Despite the U.S. Environmental Protection Agency’s (EPA) attempt to exclude the State of Alaska, on Jan. 9, a U.S. District Court judge granted the State’s motion to intervene in a case that involves regulation of the Fairbanks region’s air quality.
“Alaska needs to be a part of this, because Alaskans know best how to balance taking care of our communities and the environment,” said Alaska Attorney General Treg Taylor. “We want to ensure that costly and impractical control measures potentially imposed by the EPA aren’t adversely impacting our communities with no actual benefit.”
The lawsuit, Citizens for Clean Air v. Michael S. Regan, seeks to compel the EPA to approve or disapprove the state implementation plan (“SIP”) developed by the State of Alaska for the Fairbanks North Star Borough fine particulate matter (PM-2.5) nonattainment area under the Clean Air Act.

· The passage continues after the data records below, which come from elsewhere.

BiAlCl6 (R-3)

This crystal was derived from BiAlF6 (R-3) by replacing F by Cl.

Method
r2SCAN: meta-GGA DFT (VASP), gave the structure
HSE06: hybrid DFT (VASP), at the r2SCAN geometry
PBEsol: plane-wave DFT (VASP), relaxed for itself
SevenNet-0: machine-learned potential, relaxed for itself

Computing times, on virtual CPUs of a shared AMD EPYC server
Method | k-points | One run
r2SCAN (VASP) | 5×5×5 | not given
PBEsol (VASP) | 5×5×5 | not given
r2SCAN+D3(BJ) (GPAW) | 5×5×5 | 5.5 min on 4 CPUs
TASK (VASP) | 5×5×5 | not given
HSE06 (VASP) | 6×6×6 | not given
HSE06+BSE (VASP) | 5×5×5 | not given
SevenNet-0 | n/a | under 1 s on 1 CPU
One run is the wall time to compute the 8-atom cell from scratch, at fixed geometry with those k-points, plus any analysis of its bands, orbitals and charges, which differs between methods. HSE06 (VASP) takes its exact exchange from every second k-point along each axis. The time of a method with +BSE in its name includes its semilocal bands and screening, but not the run whose gap it borrows.

Spin-orbit coupling is left out of the properties listed below, though the crystal holds Bi. Optical values are for the mean permittivity over polarisations, from direct transitions, broadened by 0.1 eV or more, and lack excitons, local fields and phonons. They have a k-mesh of their own (8×8×8), which can leave them a few per cent off. For HSE06 they come from the transitions of r2SCAN, all moved by the difference between the direct gaps, which can jump by a few tenths of an eV where that gap changes its k-point or its bands. The onset of absorption is not the band gap. In tests on known crystals, it was typically 23% too low in PBEsol and 8% too low in r2SCAN, but 9% too high with the hybrid HSE06. In tests on transparent crystals, the index at 589 nm was typically 11% too high in PBEsol and 6% too high in r2SCAN, and 3 or 4% off with the hybrid HSE06. In tests on known crystals, the index and extinction at 193 nm were typically 0.1 off, and at times 0.6. A method whose gap is too narrow can find absorption in a crystal that is really transparent at that wavelength.

Structure
The crystal is trigonal (R-3). Its primitive cell in extended XYZ format, in Å:
8
Lattice="3.1385 1.812 5.7474 -3.1385 1.812 5.7474 0 -3.624 5.7474" pbc="T T T"
Cl 1.918 -0.093 7.296
Cl -1.918 0.093 9.946
Cl -1.039 -1.614 7.296
Cl 1.039 1.614 9.946
Cl -0.879 1.707 7.296
Cl 0.879 -1.707 9.946
Al 0 0 8.621
Bi 0 0 0

Al has 6 Cl at 2.33 Å; Bi has 6 Cl at 2.74 Å.

Stability
At 0 K, SevenNet-0 finds no imaginary vibration in a supercell of 64 atoms.

Properties
Property | r2SCAN | HSE06 | PBEsol | SevenNet-0
Band gap (eV) | 3.66 | 4.24 | 3.18 | n/a
Formation energy (eV/atom) | −1.383 | n/a | −1.242 | −1.259
Volume per atom (Å³) | 24.51 | n/a | 24.04 | 26.45
Onset of strong absorption (10 per μm), in eV | 3.90 | 4.50 | 3.43 | n/a
Reflectance at 589 nm (%) | 14.4 | 12.9 | 17.4 | n/a
Refractive index at 589 nm | 2.22 | 2.12 | 2.43 | n/a
Extinction coefficient at 193 nm | 0.84 | 1.49 | 0.87 | n/a
Bulk modulus (GPa) | n/a | n/a | n/a | 20

In r2SCAN the gap is indirect; the valence edge is mainly Cl p; the conduction edge is mainly Bi p and Cl p. Excitons were added by the Bethe-Salpeter equation (HSE06+BSE, in VASP), on r2SCAN bands moved rigidly to the gap of HSE06. In tests, such excitons' binding energies lay 10 to 90% above those of published calculations. The ions are held still. In a polar crystal their screening weakens the real binding, at times severalfold if it is well under 1 eV. The equation's k-mesh and limited bands can put its refractive index 5% off, or 10% near the absorption edge. HSE06's gap is often 1 to 3 eV too narrow in a wide-gap crystal, and about 1 eV in a thin film, which puts the excitons too low by as much, and an index up to 15% too high. In HSE06+BSE, the lowest direct exciton's binding energy is 0.70 eV, the lowest bright exciton's energy is 3.74 eV, the onset of strong absorption is 3.61 eV and the mean refractive index at 589 nm is 2.27. The binding energy counts from the smallest direct gap, and that exciton is bright.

The EPA argued that the State completed its role and has “no protectable interest in the timing of EPA’s action.”
But as the State argues in its motion: “Indeed, only the State could articulate to the Court the technical complications that the State continues to face when attempting to implement the previous version of CMAQ (Community Multiscale Air Quality Modeling System) and the amount of time and State resources that were expended in attempting to make an outdated modeling program work in a subarctic environment to demonstrate attainment.”
The State argued, and the court agreed, the State has a “significantly protectable interest in obtaining a correct determination regarding the deadline by which the EPA must approve or disapprove its SIP, its exclusion from this litigation would impair or impede its ability to protect that interest, and it does not appear that the EPA is inclined to pursue the arguments Alaska has raised.”
Jason Brune, Commissioner of the Department of Environmental Conservation, (DEC), said “DEC is committed to bringing healthy air to North Pole and Fairbanks. However, we will not sit back and let the EPA mandate hundreds of millions of dollars of additional costs to Interior residents without the return of associated health benefits.”